◆ **Exercise text**:
★ ★ ★ ★

Chelli estimates that she’s rewritten this love letter 27 times. We’ve had approximately 7.3 conversations about it and she’s watched one documentary that inspired at least one quick overhaul. We had one drink each while we chatted about it on New Year’s Eve. It took one voicemail, three texts and three emails to confirm that this post would go up today.

All big stats and for bigger reasons.

It’s important.

1 in 3 women will be sexually or physically assaulted in her lifetime. That’s your girlfriend at the end of the table. A man recently heard this statistic at a conference and approached the speaker, stone-faced, “I have three daughters. All I could see was their faces when I heard that stat and wondered which one it would be. What can I do?”

1 in 4 college women will be the victim of sexual assault during her academic career. That’s your neighbor next door, the woman you share carpool with and the lady who underwrote your mortgage.

It may even be you and if you are triggered by such topics, please note that this is a message of hope. Of awareness.

I shared the above stats with one of my close girlfriends one night and she paused, giving me the fortitude I needed, “This is important. These are our friends.”

I’m making the decision not to avoid hard topics because they’re uncomfortable, but instead embrace them because they should be brought into the light. What I adore about Chelli is that when she reached out to say she knew what she wanted to write about, it was so clear that it was a message of hope for every little girl, every teen, every woman. It was so soul-baring and earnest and in her own words, “I don’t want it to be dark.”

★ ★ ★ ★

◆ **Exercise goal**:
According to the love letter post, how many times does Chelli estimate that she has rewritten the letter?

◆ **Data for analysis**:
★ ★ ★ ★

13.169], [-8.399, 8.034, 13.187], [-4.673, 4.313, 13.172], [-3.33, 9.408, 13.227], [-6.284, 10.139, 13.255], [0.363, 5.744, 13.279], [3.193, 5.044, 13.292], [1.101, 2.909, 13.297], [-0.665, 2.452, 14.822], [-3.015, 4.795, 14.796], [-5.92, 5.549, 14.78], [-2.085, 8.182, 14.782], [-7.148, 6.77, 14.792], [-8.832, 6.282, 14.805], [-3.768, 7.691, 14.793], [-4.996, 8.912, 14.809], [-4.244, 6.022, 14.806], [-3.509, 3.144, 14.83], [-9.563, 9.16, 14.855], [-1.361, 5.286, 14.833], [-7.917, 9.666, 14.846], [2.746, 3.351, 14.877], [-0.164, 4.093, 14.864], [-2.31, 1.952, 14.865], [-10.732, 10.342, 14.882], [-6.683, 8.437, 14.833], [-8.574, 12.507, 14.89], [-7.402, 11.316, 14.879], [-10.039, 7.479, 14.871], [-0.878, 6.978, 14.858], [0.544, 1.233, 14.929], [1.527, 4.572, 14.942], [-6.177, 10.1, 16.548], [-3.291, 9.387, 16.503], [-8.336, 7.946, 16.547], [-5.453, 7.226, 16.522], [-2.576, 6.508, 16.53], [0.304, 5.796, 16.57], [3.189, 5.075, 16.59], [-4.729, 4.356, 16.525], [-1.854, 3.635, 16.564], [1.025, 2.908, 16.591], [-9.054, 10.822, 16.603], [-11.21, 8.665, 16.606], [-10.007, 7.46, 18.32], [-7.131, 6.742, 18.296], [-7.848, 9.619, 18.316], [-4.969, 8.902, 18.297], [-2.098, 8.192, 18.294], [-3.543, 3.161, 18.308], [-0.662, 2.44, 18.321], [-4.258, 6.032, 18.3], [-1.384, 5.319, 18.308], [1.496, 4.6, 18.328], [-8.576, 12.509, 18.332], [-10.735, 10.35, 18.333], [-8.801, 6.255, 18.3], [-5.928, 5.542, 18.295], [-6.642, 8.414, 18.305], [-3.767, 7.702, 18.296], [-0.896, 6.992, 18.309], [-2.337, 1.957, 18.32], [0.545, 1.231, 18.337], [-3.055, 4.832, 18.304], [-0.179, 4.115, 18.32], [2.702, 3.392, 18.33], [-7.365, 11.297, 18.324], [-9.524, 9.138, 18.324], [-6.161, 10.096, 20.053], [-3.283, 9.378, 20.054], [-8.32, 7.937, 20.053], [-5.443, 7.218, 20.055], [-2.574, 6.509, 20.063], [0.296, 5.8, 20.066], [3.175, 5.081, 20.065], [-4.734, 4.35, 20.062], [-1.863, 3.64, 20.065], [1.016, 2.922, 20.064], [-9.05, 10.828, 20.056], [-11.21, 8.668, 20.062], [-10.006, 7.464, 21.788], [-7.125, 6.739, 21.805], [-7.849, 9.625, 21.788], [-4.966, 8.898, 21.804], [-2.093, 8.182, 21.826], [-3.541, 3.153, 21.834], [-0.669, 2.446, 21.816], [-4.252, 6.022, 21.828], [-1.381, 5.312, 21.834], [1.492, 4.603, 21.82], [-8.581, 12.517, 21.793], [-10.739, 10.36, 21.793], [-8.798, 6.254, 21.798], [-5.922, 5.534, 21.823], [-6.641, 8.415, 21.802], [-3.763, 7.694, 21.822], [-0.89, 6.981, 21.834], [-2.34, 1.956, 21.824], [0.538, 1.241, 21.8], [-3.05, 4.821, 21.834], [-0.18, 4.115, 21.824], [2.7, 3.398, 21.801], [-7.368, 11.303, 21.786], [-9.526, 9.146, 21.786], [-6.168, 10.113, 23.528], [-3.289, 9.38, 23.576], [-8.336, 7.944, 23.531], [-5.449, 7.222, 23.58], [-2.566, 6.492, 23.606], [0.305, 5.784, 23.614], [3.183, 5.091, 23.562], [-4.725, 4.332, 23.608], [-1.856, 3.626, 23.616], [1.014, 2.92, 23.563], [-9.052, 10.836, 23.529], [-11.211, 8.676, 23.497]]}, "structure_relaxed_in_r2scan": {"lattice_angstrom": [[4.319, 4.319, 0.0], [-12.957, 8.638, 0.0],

★ ★ ★ ★

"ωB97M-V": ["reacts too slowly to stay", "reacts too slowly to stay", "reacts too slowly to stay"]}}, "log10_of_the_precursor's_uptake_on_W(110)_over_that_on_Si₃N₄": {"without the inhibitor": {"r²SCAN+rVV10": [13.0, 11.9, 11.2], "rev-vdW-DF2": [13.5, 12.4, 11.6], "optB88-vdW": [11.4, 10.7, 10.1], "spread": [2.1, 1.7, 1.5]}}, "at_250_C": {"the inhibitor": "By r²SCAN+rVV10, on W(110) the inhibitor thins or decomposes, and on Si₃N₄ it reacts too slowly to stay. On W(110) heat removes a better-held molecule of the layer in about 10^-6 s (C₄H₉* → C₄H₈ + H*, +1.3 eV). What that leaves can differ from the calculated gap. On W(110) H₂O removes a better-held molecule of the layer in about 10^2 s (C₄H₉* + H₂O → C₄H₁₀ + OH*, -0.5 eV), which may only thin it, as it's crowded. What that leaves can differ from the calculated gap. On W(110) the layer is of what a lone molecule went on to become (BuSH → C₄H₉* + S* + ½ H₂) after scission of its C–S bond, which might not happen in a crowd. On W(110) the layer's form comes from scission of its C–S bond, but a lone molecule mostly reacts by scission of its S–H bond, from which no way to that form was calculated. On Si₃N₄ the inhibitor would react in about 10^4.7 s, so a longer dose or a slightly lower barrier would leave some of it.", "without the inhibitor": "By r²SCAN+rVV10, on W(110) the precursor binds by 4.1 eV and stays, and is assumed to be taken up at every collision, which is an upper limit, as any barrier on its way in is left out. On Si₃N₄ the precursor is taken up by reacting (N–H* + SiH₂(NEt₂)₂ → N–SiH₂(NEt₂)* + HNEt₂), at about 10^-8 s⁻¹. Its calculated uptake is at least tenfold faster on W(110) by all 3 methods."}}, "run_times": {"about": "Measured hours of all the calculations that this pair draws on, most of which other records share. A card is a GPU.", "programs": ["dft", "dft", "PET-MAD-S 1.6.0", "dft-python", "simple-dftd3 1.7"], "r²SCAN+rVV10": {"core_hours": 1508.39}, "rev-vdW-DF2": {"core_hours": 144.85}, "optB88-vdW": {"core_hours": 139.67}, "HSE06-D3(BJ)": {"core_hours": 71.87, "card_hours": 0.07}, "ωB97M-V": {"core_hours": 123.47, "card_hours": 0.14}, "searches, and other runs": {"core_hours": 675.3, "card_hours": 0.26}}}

★ ★ ★ ★

◆ **Solution to the problem**:
27 times